CHECK YOUR UNDERSTANDING:
(A) According to the text on the POST policy, in which date format does the expiration element specify the date and time?
(B) Does the text on the POST policy agree with each of these statements: (i) you can still control which users write to a bucket after making it publicly writable; (ii) for a list of Content-Types values, the whole condition passes only if every value meets it; (iii) a data element other than Content-Type is treated as a string even if it contains commas? Reply yes or no for each and quote the deciding words exactly.

The policy required for making authenticated requests using HTTP POST is a UTF-8 and base64-encoded document written in JavaScript Object Notation (JSON) that specifies conditions that the request must meet. Depending on how you design your policy document, you can control the access granularity per-upload, per-user, for all uploads, or according to other designs that meet your needs.

This section describes the POST policy. For example signature calculations using POST policy, see Example: Browser-Based Upload using HTTP POST (Using Amazon Signature Version 4).

Note

Although the policy document is optional, we highly recommend that you use one in order to control what is allowed in the request. If you make the bucket publicly writable, you have no control at all over which users can write to your bucket.

The following is an example of a POST policy document.

{ "expiration": "2007-12-01T12:00:00.000Z", "conditions": [ {"acl": "public-read" }, {"bucket": "johnsmith" }, ["starts-with", "$key", "user/eric/"], ] }

The POST policy always contains the expiration and conditions elements. The example policy uses two condition matching types (exact matching and starts-with matching). The following sections describe these elements.

Expiration

The expiration element specifies the expiration date and time of the POST policy in ISO8601 GMT date format. For example, 2013-08-01T12:00:00.000Z specifies that the POST policy is not valid after midnight GMT on August 1, 2013.

Condition Matching

Following is a table that describes condition matching types that you can use to specify POST policy conditions (described in the next section). Although you must specify at least one condition for each form field that you specify in the form, you can create more complex matching criteria by specifying multiple conditions for a form field.

Condition Match Type Description

Exact Matches

The form field value must match the value specified. This example indicates that the ACL must be set to public-read:

{"acl": "public-read" }

This example is an alternate way to indicate that the ACL must be set to public-read:

[ "eq", "$acl", "public-read" ]

Starts With

The value must start with the specified value. This example indicates that the object key must start with user/user1:

["starts-with", "$key", "user/user1/"]

Matching Content-Types in a Comma-Separated List

Content-Types values for a starts-with condition that include commas are interpreted as lists. Each value in the list must meet the condition for the whole condition to pass. For example,given the following condition:

["starts-with", "$Content-Type", "image/"]

The following value would pass the condition:

"image/jpg,image/png,image/gif"

The following value would not pass the condition:

["image/jpg,text/plain"]
Note

Data elements other than Content-Type are treated as strings, regardless of the presence of commas.

MATERIAL PROVIDED:

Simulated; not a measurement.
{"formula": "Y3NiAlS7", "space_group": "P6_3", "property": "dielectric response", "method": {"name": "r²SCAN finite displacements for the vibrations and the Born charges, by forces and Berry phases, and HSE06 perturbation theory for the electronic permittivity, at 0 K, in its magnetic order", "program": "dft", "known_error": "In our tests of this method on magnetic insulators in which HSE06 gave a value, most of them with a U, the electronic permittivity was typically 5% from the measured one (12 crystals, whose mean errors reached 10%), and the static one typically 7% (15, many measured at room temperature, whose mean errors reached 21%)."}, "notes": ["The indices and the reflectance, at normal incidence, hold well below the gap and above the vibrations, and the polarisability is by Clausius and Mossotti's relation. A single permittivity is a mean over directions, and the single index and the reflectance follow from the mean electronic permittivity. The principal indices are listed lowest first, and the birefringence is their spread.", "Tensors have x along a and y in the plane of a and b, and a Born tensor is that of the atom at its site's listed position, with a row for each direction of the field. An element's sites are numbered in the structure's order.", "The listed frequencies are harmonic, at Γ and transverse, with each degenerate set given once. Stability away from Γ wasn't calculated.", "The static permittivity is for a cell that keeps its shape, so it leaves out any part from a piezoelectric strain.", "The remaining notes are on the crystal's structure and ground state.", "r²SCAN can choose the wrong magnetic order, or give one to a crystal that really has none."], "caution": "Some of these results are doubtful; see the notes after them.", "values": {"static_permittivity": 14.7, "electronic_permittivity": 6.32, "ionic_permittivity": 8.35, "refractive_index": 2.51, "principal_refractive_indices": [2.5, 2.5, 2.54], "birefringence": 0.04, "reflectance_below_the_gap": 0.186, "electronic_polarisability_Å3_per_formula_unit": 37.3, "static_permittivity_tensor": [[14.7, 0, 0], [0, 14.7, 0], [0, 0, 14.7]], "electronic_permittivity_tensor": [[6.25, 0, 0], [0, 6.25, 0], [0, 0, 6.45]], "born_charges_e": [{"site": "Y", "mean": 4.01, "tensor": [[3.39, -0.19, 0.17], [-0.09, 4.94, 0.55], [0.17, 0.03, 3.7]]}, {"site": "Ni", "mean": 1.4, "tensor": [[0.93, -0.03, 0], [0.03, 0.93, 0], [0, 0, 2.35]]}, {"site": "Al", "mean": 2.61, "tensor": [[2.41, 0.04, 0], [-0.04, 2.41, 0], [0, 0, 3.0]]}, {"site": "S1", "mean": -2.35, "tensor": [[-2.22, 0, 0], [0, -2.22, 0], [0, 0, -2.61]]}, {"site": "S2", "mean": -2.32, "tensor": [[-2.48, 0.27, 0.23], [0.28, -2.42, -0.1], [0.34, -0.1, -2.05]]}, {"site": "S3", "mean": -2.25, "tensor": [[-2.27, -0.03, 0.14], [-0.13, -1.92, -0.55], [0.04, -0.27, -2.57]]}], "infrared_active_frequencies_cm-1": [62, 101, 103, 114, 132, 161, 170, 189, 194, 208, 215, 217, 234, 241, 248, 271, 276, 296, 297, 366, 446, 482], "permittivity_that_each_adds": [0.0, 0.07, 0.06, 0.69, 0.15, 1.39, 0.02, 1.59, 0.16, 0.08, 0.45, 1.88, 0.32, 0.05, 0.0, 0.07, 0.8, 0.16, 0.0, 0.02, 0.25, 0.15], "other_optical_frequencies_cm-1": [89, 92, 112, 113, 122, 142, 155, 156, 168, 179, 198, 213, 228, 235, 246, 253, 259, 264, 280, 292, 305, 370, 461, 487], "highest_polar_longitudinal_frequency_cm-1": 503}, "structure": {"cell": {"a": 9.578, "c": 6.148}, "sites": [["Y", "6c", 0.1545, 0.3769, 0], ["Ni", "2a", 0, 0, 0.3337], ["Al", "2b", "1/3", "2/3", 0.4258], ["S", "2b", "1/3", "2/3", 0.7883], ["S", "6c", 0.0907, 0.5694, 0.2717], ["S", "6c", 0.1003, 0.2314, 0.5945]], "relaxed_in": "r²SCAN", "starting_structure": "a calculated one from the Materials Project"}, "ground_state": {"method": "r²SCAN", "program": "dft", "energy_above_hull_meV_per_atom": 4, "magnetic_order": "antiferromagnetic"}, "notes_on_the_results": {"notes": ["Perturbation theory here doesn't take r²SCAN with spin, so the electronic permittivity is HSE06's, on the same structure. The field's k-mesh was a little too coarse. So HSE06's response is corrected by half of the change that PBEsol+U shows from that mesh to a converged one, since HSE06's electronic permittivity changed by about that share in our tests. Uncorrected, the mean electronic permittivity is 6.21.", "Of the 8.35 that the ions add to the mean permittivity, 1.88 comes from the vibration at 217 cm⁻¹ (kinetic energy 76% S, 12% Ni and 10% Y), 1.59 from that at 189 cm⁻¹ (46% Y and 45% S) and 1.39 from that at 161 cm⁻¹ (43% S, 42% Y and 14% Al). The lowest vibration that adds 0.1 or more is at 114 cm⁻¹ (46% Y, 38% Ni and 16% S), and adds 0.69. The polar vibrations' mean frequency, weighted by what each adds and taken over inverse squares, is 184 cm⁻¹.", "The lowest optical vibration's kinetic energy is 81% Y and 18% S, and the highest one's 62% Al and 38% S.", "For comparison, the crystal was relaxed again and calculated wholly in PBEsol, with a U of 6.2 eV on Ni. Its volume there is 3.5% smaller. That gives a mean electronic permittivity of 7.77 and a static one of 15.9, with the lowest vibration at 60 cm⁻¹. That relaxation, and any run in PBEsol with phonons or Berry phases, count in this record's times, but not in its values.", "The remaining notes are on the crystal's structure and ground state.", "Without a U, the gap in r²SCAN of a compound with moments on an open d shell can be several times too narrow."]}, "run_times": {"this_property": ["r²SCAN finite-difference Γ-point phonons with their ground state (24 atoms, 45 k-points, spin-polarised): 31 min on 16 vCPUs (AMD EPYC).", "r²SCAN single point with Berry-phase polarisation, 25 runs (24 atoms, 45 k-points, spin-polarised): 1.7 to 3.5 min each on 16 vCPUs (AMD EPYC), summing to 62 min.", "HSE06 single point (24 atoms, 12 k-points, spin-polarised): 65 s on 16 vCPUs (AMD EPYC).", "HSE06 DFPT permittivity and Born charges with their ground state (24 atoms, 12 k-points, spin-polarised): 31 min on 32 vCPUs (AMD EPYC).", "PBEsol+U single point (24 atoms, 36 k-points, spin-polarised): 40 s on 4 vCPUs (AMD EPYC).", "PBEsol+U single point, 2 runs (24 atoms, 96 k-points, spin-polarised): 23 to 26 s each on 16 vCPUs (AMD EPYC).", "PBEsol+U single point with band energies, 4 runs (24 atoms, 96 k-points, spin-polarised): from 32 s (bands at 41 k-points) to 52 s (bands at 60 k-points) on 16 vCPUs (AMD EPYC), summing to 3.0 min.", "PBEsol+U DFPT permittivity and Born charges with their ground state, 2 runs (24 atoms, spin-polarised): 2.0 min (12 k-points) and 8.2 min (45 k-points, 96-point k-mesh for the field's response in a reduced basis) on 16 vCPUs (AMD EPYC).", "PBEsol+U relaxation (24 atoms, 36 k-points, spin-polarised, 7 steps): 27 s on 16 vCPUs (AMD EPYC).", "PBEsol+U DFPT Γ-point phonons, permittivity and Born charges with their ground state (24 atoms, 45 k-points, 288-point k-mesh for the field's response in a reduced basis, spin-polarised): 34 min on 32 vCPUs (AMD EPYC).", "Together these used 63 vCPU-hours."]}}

SOLUTIONS TO THE TASKS:
(A) ISO8601 GMT date format.

(B)
(i) No: "If you make the bucket publicly writable, you have no control at all over which users can write to your bucket."
(ii) Yes: "Each value in the list must meet the condition for the whole condition to pass."
(iii) Yes: "Data elements other than Content-Type are treated as strings, regardless of the presence of commas."